The Mauriellos and Kingman were all charged with trafficking in stolen property. But when the Feds determined that the painting was a fake worth less than $5,000, they dropped all charges.
But it took ten months to reach that conclusion--which the FBI could have easily reached before it set up the sting in the first place. The New York City Police report clearly stated that the painting's owner had labeled it a copy and didn't particularly want it back since he had the original in a safe place.
Recently, art experts have questioned whether an original even exists. No painting called "La Mujer" appears in catalogues of Picasso's work, and after viewing a photograph of the purloined painting, John Richardson, an art historian and author of the multivolume biography A Life of Picasso, told the New York Observer, "There's no question in my mind that the painting is a roaring fake. I would've thought anybody with experience with Picasso would've spotted it instantly."
Kingman thought he was free, but the Feds had not really discarded all their hard work; they had merely passed it on to the Maricopa County Attorney's Office. Their subpoena announced itself as a registered letter that arrived at Christmastime.
"First thing I'm thinking is not what is it, but don't let Dianne find out," Kingman says.

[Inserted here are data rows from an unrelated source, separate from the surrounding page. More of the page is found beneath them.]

Relaxed structures from a DFT study of As on B's site at the intrinsic stacking fault on (111) in BN (F-43m)

They can include metastable forms and reference structures, such as a clean host or a free molecule. Learned potentials proposed many of the starting structures, and made any amorphous part.

A guest at one site (AsB131N132), relaxed in r2SCAN:
264
Lattice="7.6573 -4.4209 0 0 8.8419 0 0 0 22.9619" pbc="T T T"
N 7.653 -4.419 1.551
N 3.825 -2.209 1.55
N 6.377 -2.209 1.551
N 2.549 0.002 1.551
N 5.102 0.001 1.55
N 7.653 0.003 1.551
N 1.272 2.212 1.551
N 3.824 2.212 1.552
N 6.377 2.212 1.551
N 2.549 4.423 1.551
N 5.1 4.422 1.551
N 1.273 6.634 1.552
B 5.102 -2.946 2.069
B 7.654 -2.946 2.069
B 1.273 -0.735 2.07
B 3.826 -0.736 2.069
B 6.378 -0.735 2.069
B 2.549 1.475 2.07
B 5.102 1.475 2.069
B 7.654 1.475 2.069
B 1.273 3.686 2.069
B 3.825 3.685 2.069
B 6.378 3.685 2.069
B 2.55 5.896 2.069
N 5.105 -2.948 3.628
N 1.276 -0.737 3.628
N 3.829 -0.737 3.628
N 6.381 -0.737 3.628
N 0 1.473 3.628
N 2.552 1.473 3.628
N 5.104 1.473 3.628
N 1.276 3.684 3.628
N 3.828 3.684 3.628
N 6.381 3.684 3.628
N 0 5.895 3.628
N 2.552 5.895 3.628
B 6.382 -3.685 4.146
B 2.553 -1.474 4.146
B 5.106 -1.475 4.146
B 1.277 0.736 4.147
B 3.829 0.736 4.146
B 6.382 0.736 4.146
B 0.001 2.946 4.146
B 2.553 2.946 4.146
B 5.105 2.947 4.146
B 1.277 5.157 4.146
B 3.829 5.157 4.146
B 0.001 7.368 4.146
N 6.385 -3.686 5.705
N 2.556 -1.476 5.705
N 5.109 -1.476 5.705
N 1.279 0.735 5.706
N 3.832 0.734 5.705
N 6.384 0.735 5.704
N 0.003 2.945 5.705
N 2.555 2.945 5.705
N 5.108 2.945 5.704
N 1.279 5.156 5.704
N 3.832 5.156 5.704
N 0.003 7.366 5.705
B 3.833 -2.214 6.223
B 6.386 -2.213 6.223
B 0.004 -0.002 6.224
B 2.557 -0.003 6.224
B 5.109 -0.003 6.223
B 1.28 2.207 6.224
B 3.833 2.208 6.223
B 6.385 2.208 6.222
B 0.003 4.418 6.222
B 2.556 4.418 6.222
B 5.109 4.419 6.222
B 1.28 6.629 6.223
N 6.389 -2.215 7.784
N 0.006 -0.004 7.783
N 2.559 -0.004 7.783
N 5.113 -0.004 7.782
N 1.282 2.206 7.783
N 3.836 2.207 7.782
N 6.388 2.207 7.78
N 0.005 4.416 7.779
N 2.559 4.416 7.78
N 5.112 4.418 7.779
N 1.283 6.627 7.782
N 3.836 6.626 7.782
B 5.113 -2.952 8.301
B 1.284 -0.741 8.302
B 3.838 -0.743 8.299
B 6.389 -0.742 8.301
B 0.008 1.468 8.303
B 2.56 1.469 8.302
B 5.114 1.47 8.299
B 1.281 3.68 8.298
B 3.838 3.681 8.297
B 6.386 3.681 8.298
B 0.007 5.888 8.297
B 2.56 5.888 8.299
N 5.117 -2.953 9.862
N 3.842 -0.745 9.854
N 6.392 -0.745 9.862
N 0.012 1.467 9.867
N 2.564 1.47 9.86
N 5.118 1.468 9.856
N 1.282 3.682 9.854
N 3.842 3.683 9.853
N 6.386 3.68 9.854
N 0.007 5.883 9.853
N 2.563 5.885 9.856
N 1.285 8.097 9.86
B 6.392 -3.691 10.387
B 5.118 -1.481 10.386
B 1.29 0.728 10.391
B 3.848 0.728 10.374
B 6.392 0.726 10.383
B 0.011 2.94 10.387
B 5.113 2.941 10.382
B 7.653 2.932 10.369
B 2.563 2.958 10.369
B 1.285 5.153 10.382
B 3.843 5.154 10.383
B 2.569 7.355 10.374
N 3.861 0.729 11.934
N 7.639 2.917 11.92
N 2.57 2.977 11.92
N 2.575 7.344 11.934
N 6.396 -3.692 11.966
N 5.119 -1.483 11.962
N 1.3 0.722 11.978
N 6.394 0.718 11.958
N 0.014 2.938 11.966
N 5.116 2.942 11.962
N 1.286 5.151 11.962
N 3.851 5.156 11.958
B 2.626 1.526 12.43
B 1.267 8.014 12.43
B 5.121 -2.949 12.496
B 6.39 -0.75 12.496
B 3.838 -0.743 12.479
B 0.018 1.463 12.485
B 5.13 1.464 12.489
B 1.289 3.682 12.484
B 3.852 3.698 12.486
B 6.389 3.674 12.484
B 0 5.867 12.486
B 2.573 5.877 12.489
N 2.8 1.695 13.905
N 1.208 7.779 13.905
N 5.122 -2.942 14.08
N 7.64 -2.938 14.072
N 6.385 -0.755 14.08
N 3.83 -0.738 14.052
N 7.637 1.404 14.076
N 5.158 1.466 14.073
N 1.293 3.681 14.07
N 3.879 3.736 14.076
N 6.391 3.671 14.07
N 2.586 5.852 14.073
B 5.109 -1.476 14.601
B 6.389 0.707 14.607
B 3.878 0.761 14.581
B 7.622 2.858 14.572
B 0.011 2.954 14.617
B 2.612 3.022 14.573
B 5.123 2.95 14.602
B 1.282 5.14 14.602
B 6.38 5.145 14.617
B 3.858 5.165 14.607
B 2.556 7.312 14.581
As 1.536 0.587 14.715
N 5.09 -1.466 16.172
N 7.643 -1.457 16.188
N 6.374 0.738 16.178
N 3.823 0.756 16.177
N 2.546 2.948 16.171
N 5.102 2.953 16.172
N 7.653 2.952 16.171
N 1.27 5.157 16.172
N 3.823 5.163 16.178
N 6.359 5.161 16.188
N 2.532 7.363 16.177
N 1.161 0.803 16.51
B 6.364 -2.201 16.704
B 2.539 0.007 16.744
B 5.095 0.009 16.701
B 7.646 0.012 16.704
B 3.823 2.218 16.7
B 6.372 2.214 16.698
B 2.545 4.426 16.698
B 5.088 4.425 16.704
B 1.266 6.632 16.7
B 3.815 6.635 16.701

Even after Kingman reported downtown to be fingerprinted, no one would tell him what he had been charged with. He was told that he would be appointed an attorney who would answer all his questions.
Now he stands charged with theft and possession of stolen property. If he is convicted, he may have to serve out seven and a half years for probation violation and a possible five more for the new crime. If what he did was a crime.

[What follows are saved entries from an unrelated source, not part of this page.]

O -5.716 2.805 5.55
Ti -9.449 0.987 5.84
Ti -13.246 4.722 5.947
Ti -5.702 0.909 5.952
Ti -1.921 0.961 5.993
Ti -9.481 4.703 5.992
Ti -5.653 4.668 5.993
O -7.615 0.911 6.417
O -11.287 0.962 6.408
O -3.811 0.954 6.353
O -15.17 4.724 6.406
O -11.363 4.723 6.382
O -7.567 4.761 6.352
As -9.438 -0.955 7.868
O -5.667 0.901 7.947
O -1.896 0.957 7.871
O -9.456 4.689 7.919
O -5.663 4.695 7.921
O -13.23 4.801 7.944
O -9.449 1.006 8.114
Ti -3.783 0.978 8.343
Ti -7.557 4.754 8.286
Ti -11.428 1.149 8.39
Ti -7.466 1.127 8.397
Ti -15.014 4.509 8.392
Ti -11.331 4.812 8.352
O -7.863 -0.944 8.723
O -7.542 6.581 8.704
O -3.757 2.833 8.768
O -11.416 2.906 8.764
O -7.507 2.881 8.759
O -11.279 6.64 8.773
O -7.463 0.946 10.306
O -11.417 0.952 10.297
O -3.759 0.958 10.316
O -15.032 4.712 10.296
O -11.301 4.749 10.34
O -7.576 4.73 10.313
Ti -11.3 6.645 10.744
Ti -7.527 -0.962 10.783
Ti -11.349 2.883 10.781
Ti -7.522 2.855 10.779
O -9.445 -0.939 11.071
O -5.639 -0.949 11.144
O -9.437 2.802 11.142
O -13.223 2.836 11.173
O -7.549 -0.973 12.667
O -11.336 2.839 12.713
Ti -9.442 -0.938 13.044
Ti -13.224 2.831 13.147

A periodic cell (AsO48Ti24, charge +1), relaxed in HSE06:
73
Lattice="0 0 9.58 -7.5551 7.5551 0 -9.4438 -1.8888 4.79" pbc="T T T"
Ti -7.555 6.588 1.191
Ti -3.868 2.887 1.321
O -5.709 2.837 1.642
O -9.442 6.664 1.638
O -7.599 2.793 3.144
O -11.333 6.603 3.176
O -7.559 6.58 3.173
O -3.813 2.786 3.273
Ti -5.675 -1.055 3.574
Ti -5.764 2.735 3.644
Ti -9.449 2.803 3.611
Ti -9.438 6.594 3.565
O -9.465 0.917 4.032
O -5.688 0.869 3.963
O -13.208 4.676 4.016
O -9.428 4.713 4.018
O -5.645 4.694 4.016
O -1.83 0.974 4.058
O -9.555 -0.972 5.543
O -5.696 -0.994 5.548
O -6.201 2.681 5.5
O -13.294 2.831 5.616
O -9.435 2.795 5.587
O -9.491 6.582 5.589
Ti -5.891 0.854 5.927
Ti -5.704 4.772 5.908
Ti -1.822 0.785 5.959
Ti -9.508 0.883 5.996
Ti -9.435 4.644 5.991
Ti -13.241 4.683 5.977
O -3.845 1.081 6.236
As -3.812 3.014 6.296
O -7.666 0.714 6.442
O -11.332 4.715 6.39
O -15.131 4.751 6.405
O -7.563 4.789 6.392
O -11.357 0.962 6.49
O -1.949 0.908 7.913
O -5.683 1.032 7.901
O -5.638 4.584 7.904
O -9.435 4.715 7.943
O -9.463 0.971 8.024
O -13.223 4.71 7.964
Ti -7.516 4.709 8.349
Ti -11.321 4.802 8.32
Ti -7.57 0.932 8.416
Ti -11.328 0.996 8.362
Ti -3.807 0.999 8.42
Ti -15.105 4.719 8.367
O -7.527 -0.95 8.8
O -7.575 2.83 8.791
O -11.318 2.873 8.839
O -7.525 6.598 8.779
O -11.369 6.664 8.766
O -3.579 2.788 9.059
O -15.204 4.737 10.337
O -7.56 4.724 10.341
O -11.164 4.843 10.312
O -7.547 0.934 10.358
O -3.886 0.934 10.397
O -11.559 1.036 10.485
Ti -7.535 -0.949 10.775
Ti -7.565 2.847 10.753
Ti -11.236 3.103 10.765
Ti -11.337 6.7 10.801
O -5.676 -1.025 11.185
O -9.465 -0.905 11.171
O -9.424 2.846 11.181
O -13.131 3.256 11.166
O -7.588 -0.975 12.741
O -11.291 2.829 12.752
Ti -13.173 2.72 13.147
Ti -9.467 -0.964 13.162

A periodic cell (AsO48Ti24, net moment 1 μB), relaxed in HSE06:
73
Lattice="0 0 9.58 -7.5551 7.5551 0 -9.4438 -1.8888 4.79" pbc="T T T"
Ti -3.729 2.848 1.192
Ti -7.488 6.791 1.216
O -5.653 2.874 1.603
O -9.328 7.07 1.586
O -7.596 2.78 3.117
O -3.781 2.799 3.171
O -11.328 6.603 3.18
O -7.52 6.557 3.17
Ti -9.402 6.593 3.493
Ti -5.66 -0.969 3.596
Ti -9.461 2.835 3.612
Ti -5.658 2.803 3.596
O -5.671 0.93 4.001
O -1.839 0.913 3.996
O -9.48 0.957 3.97
O -13.191 4.731 4.02
O -9.363 4.697 4.044
O -5.667 4.696 4.005
O -9.256 -0.859 5.535
O -9.475 2.822 5.532
O -5.729 2.808 5.536
O -9.464 6.602 5.543
O -5.669 -0.938 5.59
O -13.195 2.853 5.579
Ti -5.737 4.7 5.942
Ti -5.643 0.93 5.984
Ti -1.896 0.875 5.978
Ti -9.403 0.983 5.989
Ti -9.502 4.759 5.971
Ti -13.172 4.743 6.051
O -11.308 0.916 6.4
O -7.543 1.007 6.42
O -3.786 0.953 6.39
O -11.309 4.745 6.442
O -7.524 4.742 6.398
O -15.062 4.754 6.416
O -9.354 4.643 7.856
O -9.423 0.946 7.958
O -5.656 0.925 7.962
O -1.898 0.929 7.954
O -13.204 4.684 7.986
O -5.67 4.796 8.004
Ti -11.302 0.898 8.362
Ti -7.531 0.943 8.372
Ti -3.764 0.952 8.384
Ti -15.036 4.714 8.378
Ti -7.508 4.759 8.366
Ti -11.184 4.712 8.518
O -7.543 -0.946 8.797
O -11.32 2.772 8.815
O -7.476 2.849 8.815
O -3.762 2.865 8.791
O -11.306 6.61 8.819
O -7.585 6.626 8.838
O -11.361 0.861 10.344
O -3.856 1.038 10.321
O -7.575 0.936 10.357
O -15.062 4.702 10.359
O -7.638 4.751 10.433
O -11.728 4.597 10.468
As -9.681 4.733 10.707
Ti -7.554 -0.987 10.776
Ti -11.583 2.666 10.759
Ti -7.439 2.745 10.753
Ti -11.42 6.735 10.802
O -9.492 2.877 11.016
O -9.451 -0.965 11.189
O -5.749 -0.875 11.235
O -13.327 2.606 11.227
O -11.339 2.837 12.696
O -7.581 -0.978 12.768
Ti -9.428 -0.918 13.134
Ti -13.24 2.85 13.222

A periodic cell (AsO48Ti24, charge +5), relaxed in DD-RSH-CAM:
73
Lattice="0 0 9.58 -7.5551 7.5551 0 -9.4438 -1.8888 4.79" pbc="T T T"
Ti -3.704 2.872 1.189
Ti -7.354 6.765 1.17
O -9.443 6.311 1.441
O -5.611 2.849 1.6
O -7.585 2.731 3.093
O -11.305 6.698 3.093
O -7.586 6.684 3.082
O -3.778 2.84 3.158
Ti -5.705 -0.927 3.605
Ti -9.415 2.708 3.613
Ti -5.634 2.804 3.601
Ti -9.48 6.721 3.615
O -9.455 0.902 3.983
O -5.663 0.94 4.015
O -1.877 0.977 3.983
O -13.138 4.723 4.014
O -9.438 4.717 3.953
O -5.741 4.711 4.012
O -13.145 2.85 5.534
O -9.431 2.817 5.481
O -5.718 2.835 5.547
O -9.472 6.619 5.484
O -5.629 -0.955 5.551
O -9.486 -0.925 5.573
Ti -9.442 4.716 5.754
Ti -13.184 4.745 5.925
Ti -5.704 4.691 5.925
Ti -9.413 0.944 6.001
Ti -5.668 0.941 5.985
Ti -1.92 0.935 6.001
O -7.557 0.92 6.402
O -11.312 0.973 6.416
O -3.779 0.974 6.402
O -15.048 4.702 6.359
O -11.199 4.726 6.518
O -7.692 4.712 6.517
O -5.668 0.935 7.932
O -1.901 0.858 7.938
O -9.433 1.011 7.938
O -13.277 4.715 7.944
O -5.611 4.724 7.943
Ti -7.543 0.924 8.349
Ti -11.322 0.976 8.341
Ti -3.792 0.957 8.347
Ti -11.523 4.742 8.342
Ti -7.363 4.69 8.342
Ti -15.182 4.73 8.403
O -9.444 4.718 8.648
O -7.572 -0.954 8.804
O -11.44 2.847 8.835
O -7.432 2.833 8.837
O -3.758 2.834 8.8
O -11.453 6.603 8.839
O -7.45 6.588 8.837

Kingman's trial has been repeatedly pushed further and further into the future as lawyers for both sides wade through their discovery process. Meanwhile, he harbors a long list of questions about his case. He wonders why Sonny Harris and the art brokers Jerre Lynn Wick and Michael Burns didn't conspire as much as he did; he claims that Burns, after all, set up the meeting with the undercover appraiser. He wonders if the FBI followed up on the Mauriellos' claims to have access to other stolen art, why possession of an artwork someone else stole--and a phony artwork, at that--seems more important than the theft itself. And why the justice system turns a blind eye to those questions while rolling mindlessly down on him like an infernal machine, without regard to his intent in the whole transaction. The answer, he thinks, is that someone has to go to jail to justify the considerable lengths that the FBI traveled to catch him.
Joaqu°n Alvarez, the owner of the painting, ponders the irony of Kingman's condition. "I feel sorry for the poor baseball player," he says, "and I certainly don't think that's where the investigation should go." He has even offered to fly to Phoenix from Spain to testify in Kingman's trial.

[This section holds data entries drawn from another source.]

C 8.454 -9.341 6.672
C 3.121 -7.561 6.675
C 6.674 -7.563 6.673
C 10.228 -7.564 6.672
C 4.898 -5.782 6.672
C 8.453 -5.783 6.673
C 11.999 -5.783 6.672
C 3.135 -3.983 6.676
C 6.674 -4.004 6.674
C 10.231 -4.002 6.673
C 4.87 -2.244 6.676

Alvarez now wants the painting back, even though it is a fake, and even though he told police nine years ago that he didn't want the matter pursued. This renewed interest on his part has fueled breathless new speculation that the painting being held as evidence in the FBI vault is real and that the viscount has been keeping a poker face all these years. Alvarez now claims that investigators X-rayed the artwork and found another painting beneath the faux Picasso, bringing whole new levels of mystery to the affair. Kingman has joked that he wouldn't mind having the painting in his own living room as a conversation piece. It could also serve as a caution against embarking on any other hare-brained schemes. "I've picked out an epitaph for my tombstone: 'The truth is overrated,'" he says. "I don't know if it's from losing 20 games or from being a professional athlete, but I don't really give a fuck, because appearances are so full of shit, anyway.